Abu Dhabi, UAEThursday 24 October 2019

PSL 2019: Sandeep Lamichhane wins battle of mind games to inspire Lahore Qalandars to victory

Nepalese teenager has enjoyed a sharp rise on cricket's global stage, his latest exploits setting up an eight-wicket win over Quetta Gladiators

Sandeep Lamichhane had plenty of reasons to smile during Lahore Qalandars' win over Quetta Gladiators. Courtesy PCB
Sandeep Lamichhane had plenty of reasons to smile during Lahore Qalandars' win over Quetta Gladiators. Courtesy PCB

A little over a year ago, Sandeep Lamichhane was playing against the UAE on a club ground in Namibia which was waterlogged in patches, and had a rugby scrum machine just beyond the boundary rope, waiting to be famous.

On Wednesday night at the 25,000-seater Dubai International Stadium, with his star now firmly in the ascendant, he admitted to playing mind games with some of the world’s best known batsmen. And winning.

“I made a plan, and I was trying to play with their mind,” Lamichhane said, after inspiring Lahore Qalandars’ eight-wicket win over Quetta Gladiators in the Pakistan Super League.

“Like, getting a slip in for the right-handed batsmen then bowling a wrong ’un. Then, if there are any left-handed batsmen, putting a slip in and bowling leg spin.

“I was trying to deceive the batsmen.”

Fair to say it worked. To the tune of four wickets for 10 runs from four sparkling overs, a spell that took the game away from the league’s leading side, and spun it in favour of historically the worst side of the PSL. If Lamichhane maintains this sort of form, Lahore will be underachievers no more.

The identity of his victims was just as impressive as the quantity of them. Shane Watson, the veteran Australian opener who won the final of the Indian Premier League for Chennai Super Kings single-handedly last year, was the first to succumb, trapped lbw by a googly.

Rilee Rossouw, the sixth-highest run-getter in this competition so far was next, with Umar Akmal, first in that particular list, quickly to follow, entirely outfoxed, and bowled through the gate.

Quetta were dazzled. They capitulated to 106 all out, and Lahore chased it with the minimum of fuss, eight-wicket winners, with 21 balls to spare.

“This was an important win for us, and thankfully I performed well and was able to contribute for the team today,” Lamichhane said, after being named man of the match.

“It was really, really enjoyable for me. Getting those three early wickets in the power play was really good for us, because they had been going really well in the early overs.”

Quetta had, as Lamichhane pointed out, started powerfully, with Ahsan Ali being particularly savage on Yasir Shah, taking him for 20 in the over before the younger of Lahore’s two leg-spinners was introduced into the attack.

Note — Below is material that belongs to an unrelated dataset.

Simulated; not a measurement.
{"formula": "SrCo4Ge6", "space_group": "I-42m", "property": "optical response and colour of a metal", "method": {"name": "r²SCAN", "program": "dft", "known_error": "In our tests on 21 metals, its reflectance near 633 nm missed the measured one by 4 percentage points in the median, but by 19 to 28 in copper, TiN and AuAl₂, and in an earlier test by 38 in VN."}, "notes": ["The spectrum is that of independent particles, without local fields or spin–orbit coupling. The free electrons' damping isn't calculated, but taken as 0.1 eV. The transitions between bands are smeared by 0.1 eV, and their lifetimes, which would smooth peaks and dips, are left out.", "A reflectance is a flat surface's at normal incidence, and the colour is that of its mirror reflection in daylight. They and ε are means over polarisations. The film is free-standing and has that mean ε, and the sunlight is AM1.5G. The sphere is far smaller than the wavelength, and a value for a range is a mean over photon energy.", "The lowest plasmon is taken as the first energy at which ε₁ rises through zero with an ε₂ under 2, or under 5 if that zero is sharp. The strongest peak of energy loss can lie far higher. Over 8 eV ε₁ often grazes zero, so the plasmon can be many eV wide, and another zero could have counted. Its energy hasn't been tested against measurement.", "The remaining notes are on the crystal's structure and ground state.", "r²SCAN puts the magnetic metals Cr, Fe and Co too low in energy beside many of their compounds, so one that has been made can seem unstable, most of all where that element is among its competing phases."], "structure": {"cell": {"a": 6.316, "c": 8.53}, "sites": [["Sr", "2a", 0, 0, 0], ["Co", "8i", 0.1666, 0.1666, 0.4119], ["Ge", "4c", 0, 0.5, 0], ["Ge", "8i", 0.1822, 0.1822, 0.6948]], "relaxed_in": "r²SCAN", "starting_structure": "a calculated one from the Open Quantum Materials Database"}, "values": {"unscreened_plasma_energy_of_free_electrons_eV": 2.5, "least_unscreened_plasma_energy_over_polarisations_eV": 1.49, "polarisation_of_plasmon_and_onset": "across c", "lowest_plasmon_eV": 17.11, "interband_onset_eV": null, "reflectance_percent": {"450 nm": 50, "550 nm": 55, "633 nm": 53, "650 nm": 53}, "permittivity_at_633_nm": {"ε1": 17, "ε2": 26}, "interband_ε2": {"0.5 eV": 24, "0.75 eV": 10, "1 eV": 8.8, "1.25 eV": 11, "1.5 eV": 15, "2 eV": 27, "3 eV": 19, "5 eV": 11}, "colour_CIELAB": {"L*": 79, "a*": -2, "b*": 4, "C*": 4}, "sunlight_absorbed_by_an_opaque_piece_percent": 50, "daylight_through_a_10_nm_film_percent": 16, "width_of_hyperbolic_range_eV": 0.0, "absorption_of_a_small_sphere_in_water_um2_per_um3": {"400 to 700 nm": 9.4, "700 to 1350 nm": 2.3}, "mean_interband_ε2_from_800_to_2500_nm": 12}, "ground_state": {"method": "r²SCAN", "program": "dft", "energy_above_hull_meV_per_atom": 55, "magnetic_order": "none"}, "notes_on_the_results": {"notes": ["The free electrons' plasma energy is 2.50 eV (2.9 across c and 1.5 along c). The plasmon is given for light polarised across c, where the crystal conducts best. That polarisation's ε₁ first rises through zero at 0.70 eV, but with an ε₂ of 14 that is too damped to count as a plasmon. The lowest zero that is sharp, or has little loss, is the plasmon at 17.11 eV.", "Up to 8 eV, the mean ε₂ of the transitions between bands has a local peak of 28 at 2.2 eV. For light polarised across c, the ε₂ of the transitions between bands is already over 1 at 0.3 eV, the lowest energy that is looked at, so no onset is given. A clear window, in which it stays under 1 just above the plasmon, is looked for only where the plasmon lies under 5 eV.", "At 633 nm, depending on the polarisation, it reflects 55% across c and 50% along c, a contrast of 5 points.", "The absorption of a small sphere of it in water has no strong, clear peak between 0.5 and 5 eV, but rises to 46 μm² per μm³ by 5 eV. The sphere's plasmon needs ε₁ near −3.5 and a small ε₂.", "From 0.3 eV, the lowest energy that is looked at, to 0.69 eV, ε₁ is negative for one polarisation and positive for another. But to count as hyperbolic it has to be larger in size than ε₂ in both, and no such range is 0.05 eV wide. Within that stretch it comes nearest at 0.48 eV, where ε is −23 + 35i across c and 21 + 24i along c."]}, "run_times": {"this_property": ["r²SCAN single point with independent-particle optics (11 atoms, 7×7×7 k-mesh, 160 bands, k·p interpolation between the k-points): 1.8 min on 4 vCPUs (AMD EPYC)."]}}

Lamichhane will have been happy to stem the flow of runs, not just to help his team, but also to help his mate.

Yasir and he clearly have a fine rapport already. Ninety minutes before the start of the game, the two spinners had been the first out on to the playing field. They were barely separable thereafter, even once the game had started.

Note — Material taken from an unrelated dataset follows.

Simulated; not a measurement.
{"material": "amorphous Si₀.₉Mg₀.₁O₁.₉ on Si", "family": "amorphous insulators on silicon, germanium and other cubic channels", "design": {"channel": "Si", "host": "Si", "guest": "Mg", "share": 0.1, "nitrogen": 0}, "what": "one periodic stack of amorphous Si₀.₉Mg₀.₁O₁.₉ and Si(001), with two interfaces", "formula": "Mg4O100Si128", "method": "A stack is periodic, with two abrupt interfaces on Si(001), and has no native oxide, interlayer, hydrogen or fixed charge. The insulator has just enough extra anions to take the electrons of the faces' cut bonds. The insulator was melted and quenched between the faces by the learned potential PET-MAD, with every mass set to 25 u, under restraints that keep the channel whole, its back bonds free of anions, the anions apart and the film unpolarised. Then r²SCAN relaxed it for up to about eight steps at one k-point, with the channel's inner planes held, and lined up the two sides by the potentials at their atoms. The insulator's edges are medians over 6 cells of the glass alone, which PET-MAD quenched and r²SCAN relaxed. They are from PBE0 with 1/ε∞ of exact exchange, in one snapshot of PET-MAD's zero-point and 300 K vibrations. The channel's edges are HSE06's at r²SCAN's lattice, with the valence edge raised as spin–orbit coupling raises r²SCAN's. The code is our DFT code, but for the channel's lattice and spin–orbit shift and the glass's ε∞, which are VASP's.", "check_against_measurements": {"summary": "This method failed its check, against internal photoemission from one group on 12 channels and photoemission from seven groups on silicon. Between channels, a change in the insulator's conduction edge over the channel's valence edge was 0.68 eV off (root mean square), where 0.5 was allowed and predicting no change gives 0.70. A change of insulator was 0.69 eV off for electrons, against 0.64, and 0.87 for holes, against 0.92. Without silica, both were about twice as far off as predicting no change. Against internal photoemission, the conduction edges of insulators other than silica lay 0.5 eV too low on silicon, on average, and 0.5 eV too high on germanium. Barriers for holes were 0.7 eV too high on average, and Al₂O₃'s and HfO₂'s on silicon 0.9 to 2.3 eV too high. Nine of the alloy channels weren't compared, SiGe among them. The channel's gap, which the barrier for electrons subtracts, is unchecked, as are the density, the permittivity and the bonds.", "properties": {}}, "caveats": ["The potential feels no long-range field, and it sets where the ions near the interface end up, and so the interface's dipole. Melting eight pairs again in r²SCAN moved their mean barriers by up to 0.7 eV, and the standard errors leave that out.", "A stack has a gap if r²SCAN gives it over 0.3 eV at its one k-point. The others are averaged in, and the mean is unsound if they are the majority.", "By our own rule, a cell is partly crystallised if its cations' strongest Bragg peak is over half a perfect crystal's. Glassy ones have 0.15 to 0.4 of it, and some lie between.", "The hybrid's gaps of these glasses can miss those of real films by about 2 eV either way. Silica's is 9.9 eV against a measured 8.9 (Afanas'ev and Stesmans, 2000)."], "against_photoemission":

When Yasir picked up a solitary wicket late on, it was Lamichhane who had run around the boundary rope to catch it.

“It’s an absolute pleasure for me, because he is a guy who has been making his country proud every time,” Lamichhane said.

“He has been an exceptional player for Pakistan. Sharing a dressing room with him and getting experience from him has been great for me.”